Here’s Holman again:
I was then pushing for the stronger version to be accepted by the House as well. It was heading that way, as even Baucus signed off on the strong measure and sent it to the House floor. As you can imagine, Wall Street hit the chamber with a lobbying campaign to delete the stronger provisions, and Eric Cantor complied, pulling the bill from the floor.
Holman then sent a letter to Congress, which read:
Public Citizen is writing out of deep concern that the delaying tactics by the House Republican leadership, under the direction of House Majority Leader Eric Cantor (R-Va.), are intended to weaken the original legislation. Stalling is providing lobbyists and others with precious time to deflate the scope and nature of the STOCK Act.
Holman tells me that he then “went back to Sen. Reid in an effort to get him to propose a slightly revised stronger measure for conference, where I believed we would prevail. Reid decided he did not want to fight any further on the STOCK Act and so accepted Cantor’s version, which is now law.”

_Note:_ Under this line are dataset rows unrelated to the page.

Monoclinic Nb3PdO8 from first principles

Nb3PdO8 was derived from V3NiO8 (Cm) by replacing V by Nb, then replacing Ni by Pd.

We optimised the atoms and lattice with plane-wave r2SCAN in our DFT code, keeping the symmetry. For comparison we relaxed it with PBEsol (our DFT code) and the machine-learned potential SevenNet-0.

Computing times, on virtual CPUs of a shared AMD EPYC server
Method | k-points | One run
r2SCAN (our DFT code) | 9×9×5 | 3.4 min on 1 CPU
r2SCAN (VASP) | 9×9×5 | not given
PBEsol (our DFT code) | 9×9×5 | 2.1 min on 1 CPU
r2SCAN+rVV10 (our DFT code) | 9×9×5 | 1.9 min on 1 CPU
HSE06 (our DFT code) | 9×9×5 | 80 s on 12 CPUs
SevenNet-0 | n/a | under 1 s on 1 CPU
One run is the wall time to compute the 12-atom cell from scratch, at fixed geometry with those k-points, plus any analysis of its bands, orbitals and charges, which differs between methods.

An atom moved by 1.0 Å as the cell relaxed, so its bonds may not be those that it was built with. The cell's proportions changed by 28% as it relaxed. A machine-learned potential finds that this structure, once disturbed, distorts and gains at least 7 meV per atom. The density of states is a broadened average over interpolated bands, and can be 20% or more from the value at the Fermi level itself.

The crystal is monoclinic (Cm). Its primitive cell in extended XYZ format, in Å:
12
Lattice="6.3559 -1.9041 0.4593 6.3559 1.9041 0.4593 -1.4488 0 7.4394" pbc="T T T"
O 0.572 0 2.426
O 2.494 0 0.273
O 2.063 0 4.811
O 3.985 0 2.851
O 3.903 0 6.707
O 6.19 0 4.944
O 11.067 0 1.39
O 10.891 0 5.234
Nb 0.304 0 4.13
Nb 4.132 0 0.953
Nb 3.961 0 4.853
Pd 0.448 0 0.315

Formation energy (eV/atom): r2SCAN gives −2.370, PBEsol gives −2.204
Volume per atom (Å³): r2SCAN gives 15.22, PBEsol gives 15.13, SevenNet-0 gives 16.33
Density of states within 0.4 eV of E_F (states/eV per atom): r2SCAN gives 0.22, PBEsol gives 0.23
Highest phonon at Γ (cm⁻¹): PBEsol gives 924, SevenNet-0 gives 917

It has no band gap in r2SCAN. It has none in HSE06 either.

At 0 K, PBEsol finds it unstable against strain.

In a statement released in February, Holman wrote: “What a sorry -- but telling – display.”
So where do things stand now?
According to a White House fact sheet, the STOCK Act “expressly affirms that Members of Congress and staff are not exempt from the insider trading prohibitions of federal securities laws” and “makes clear that Members and staff owe a duty to the citizens of the United States not to misappropriate nonpublic information to make a profit.”

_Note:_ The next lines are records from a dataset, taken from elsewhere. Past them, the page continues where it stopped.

Crystal record: Nb2CoSb (P21/m)

Nb2CoSb was built from Zr2CoSb (P21/m) by replacing Zr by Nb.

r2SCAN: meta-GGA DFT, gave the structure
HSE06: hybrid DFT, relaxed for itself
PBEsol: plane-wave DFT, relaxed for itself

Computing times, on virtual CPUs of a shared AMD EPYC server
Method | k-points | One run
r2SCAN | 7×9×5 | 2.5 min on 2 CPUs
PBEsol | 7×9×5 | 1.8 min on 1 CPU
r2SCAN (second run) | 7×9×5 | 1.9 min on 1 CPU
HSE06 | 6×7×4 | 3 min on 8 CPUs
PBEsol+DMFT (w2dynamics) | 10×8×6 | not given
One run is the wall time to compute the 8-atom cell from scratch, at fixed geometry with those k-points, plus any analysis of its bands, orbitals and charges, which differs between methods. DMFT's k-points and times are for primitive cells, which can have fewer atoms, and one run covers its bands and all the iterations of its loop.

r2SCAN tends to overstate a metal's moments. HSE06 tends to make a metal's bands too wide and its moments too large, so a GGA is often nearer to measurement. The density of states is a broadened average over interpolated bands, and can be 20% or more from the value at the Fermi level itself. Bulk Nb2CoSb was computed with parallel spins. At its relaxed geometry under PBEsol, one antiparallel start ends within 15 meV per magnetic atom, so the true order is left open. That test may not hold for r2SCAN, which finds much larger moments.

The crystal is monoclinic (P21/m). Its primitive cell in fractional coordinates:
a, b, c = 5.409, 3.735, 7.344 Å; α, β, γ = 90°, 108.11°, 90°
Co 0.1208 0.75 0.7922
Co 0.8792 0.25 0.2078
Nb 0.161 0.75 0.4042
Nb 0.839 0.25 0.5958
Nb 0.7688 0.75 0.9471
Nb 0.2312 0.25 0.0529
Sb 0.6033 0.75 0.288
Sb 0.3967 0.25 0.712

At 0 K, PBEsol finds no imaginary vibration at the zone centre.

Property | Method and value
Formation energy (eV/atom) | r2SCAN gives −0.130, PBEsol gives −0.150
Spin moment per atom (μB) | r2SCAN gives 0.35, HSE06 gives 0.50, PBEsol gives 0.18
Volume per atom (Å³) | r2SCAN gives 17.63, PBEsol gives 17.09
Bulk modulus (GPa) | r2SCAN gives 148, PBEsol gives 170
Density of states at E_F (states/eV per atom) | r2SCAN gives 0.60, HSE06 gives 0.29, PBEsol gives 0.84

It has no band gap in r2SCAN, and the states at the Fermi level are mainly Nb d and Co d. It has none in HSE06 either. The hybrid HISS in a DFT program has no result, as its relaxation didn't settle in 14 steps. Dynamical mean-field theory (PBEsol+DMFT in w2dynamics; U = 7.3 eV and J = 0.88 eV on Co d; U = 3 eV and J = 0.48 eV on Nb d; a static U of 2 eV on Sb p) describes the paramagnet at 600 K. Such results depend on U and J, and some true Mott insulators stay metals. The paramagnet is a Fermi liquid. It has a mass enhancement of 1.5 and no large unscreened d moment.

It also “requires that Members of Congress and government employees report certain investment transactions within 45 days after a trade,” and adds six additional ethics requirements Members and staff must follow.
Holman says the STOCK Act is “now moving into the implementation stage,” and explains the logistics:
In order to monitor compliance to the law, Congress and the Office of Government Ethics (OGE) for the executive branch, must set up systems of on-line disclosures of trading activity and personal financial reports. Congress is well on its way to doing so, making use of the LDA system of electronic filing and disclosure that we mandated in HLOGA in 2007.

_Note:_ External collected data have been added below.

Tetragonal CrMnPt4Al2 from first principles

This crystal was derived from CrMnRh4Al2 (P4/mmm) by replacing Rh by Pt.

Method
We optimised the atoms and lattice with plane-wave PBEsol in our DFT code, keeping the symmetry. We then ran the hybrid HSE06 (our DFT code) and r2SCAN (VASP) on the result. For comparison we relaxed it with the machine-learned potential PET-OMat-S.

Computing times, on virtual CPUs of a shared AMD EPYC server
Method | k-points | One run
PBEsol (our DFT code) | 9×9×3 | 2.6 min on 1 CPU
r2SCAN (VASP) | 9×9×3 | not given
MS0 (VASP) | 9×9×3 | not given
HSE06 (our DFT code) | 9×9×3 | 1.8 min on 16 CPUs
PET-OMat-S | n/a | under 1 s on 1 CPU
PBEsol+DMFT (w2dynamics) | 10×10×6 | not given
One run is the wall time to compute the 16-atom cell from scratch, at fixed geometry with those k-points, plus any analysis of its bands, orbitals and charges, which differs between methods. DMFT's k-points and times are for primitive cells, which can have fewer atoms, and one run covers its bands and all the iterations of its loop.

The relaxed crystal lies within 0.1 Å of the higher symmetry P4/mmm. In a test of crystals so near a higher symmetry, about one in twenty had stopped over 1 meV per atom short of its minimum. The formation energy's elemental references include antiferromagnetic fcc Mn. HSE06 tends to make a metal's bands too wide and its moments too large, so a GGA is often nearer to measurement. The density of states is a broadened average over interpolated bands, and can be 20% or more from the value at the Fermi level itself. Bulk CrMnPt4Al2 was computed with one antiparallel order, which can lower its symmetry. At its relaxed geometry under PBEsol, the parallel order ends about 60 meV per magnetic atom higher, and no other order was tried.

Structure
The crystal is tetragonal (P4mm). Its 16-atom cell in POSCAR format:
CrMnPt4Al2
1.0
3.9815 0 0
0 3.9815 0
0 0 14.3364
Al Cr Mn Pt
4 2 2 8
Direct
0 0 0.2493
0.5 0.5 0.0008
0 0 0.7493
0.5 0.5 0.5008
0 0 0.9994
0 0 0.4994
0.5 0.5 0.2503
0.5 0.5 0.7503
0 0.5 0.1264
0 0.5 0.3737
0.5 0 0.1264
0.5 0 0.3737
0 0.5 0.6264
0 0.5 0.8737
0.5 0 0.6264
0.5 0 0.8737

Properties
Property | Method and value
Formation energy (eV/atom) | PBEsol gives −0.628, PET-OMat-S gives −0.683
Volume per atom (Å³) | PBEsol gives 14.20, PET-OMat-S gives 14.66
Bulk modulus (GPa) | PET-OMat-S gives 180
Density of states within 0.4 eV of E_F (states/eV per atom) | PBEsol gives 0.52, HSE06 gives 0.26, r2SCAN gives 0.40

It has no band gap in PBEsol, and the states at the Fermi level are mainly Cr d and Pt d. It has none in HSE06 either. Dynamical mean-field theory (PBEsol+DMFT in w2dynamics; U = 4.5 eV and J = 0.7 eV on Cr d; U = 6 eV and J = 0.76 eV on Mn d) describes the paramagnet at 600 K. Such results depend on U and J. The paramagnet is a bad metal, in which d electrons of Cr and Mn scatter too strongly to form quasiparticles, so it has no mass enhancement. It has unscreened d moments of up to 3.9 μB.

Stability
At 0 K, PET-OMat-S finds no imaginary vibration in a supercell of 64 atoms.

OGE must build its electronic filing and disclosure system largely from scratch, which it is on its way to doing. I joined several transparency groups and met with the director and senior staff of OGE yesterday, and was pleasantly surprised to learn that the agency has been consulting with their congressional colleagues about how to set up such a system. OGE has 18 months since signing of the Act to comply and develop a centralized on-line reporting system. In the meantime, each individual executive branch agency is supposed to set up their own web-based disclosures for their employees by August 31. I can already tell that most agencies are pursuing this mandate haphazardly, if at all. I am not expecting much on August 31. But the most important task is to get OGE’s centralized system set up next year.
Will it work? It’s anyone’s guess. President Obama calls the STOCK Act “a good first step.” Holman says that, while the Cantor measures are weaker than he would have liked, they are “still good measures” and “the most significant ethics achievement of the 112th Congress.”
As for why it took the better part of a decade and an expose by the most influential news program in the western world to explicitly prohibit insider trading by our elected officials?
Pointed out Melanie Sloan, executive director of the Center for Responsibility and Ethics in Washington and a former federal prosecutor, “There’s rarely support for things that limit lawmakers’ behavior.”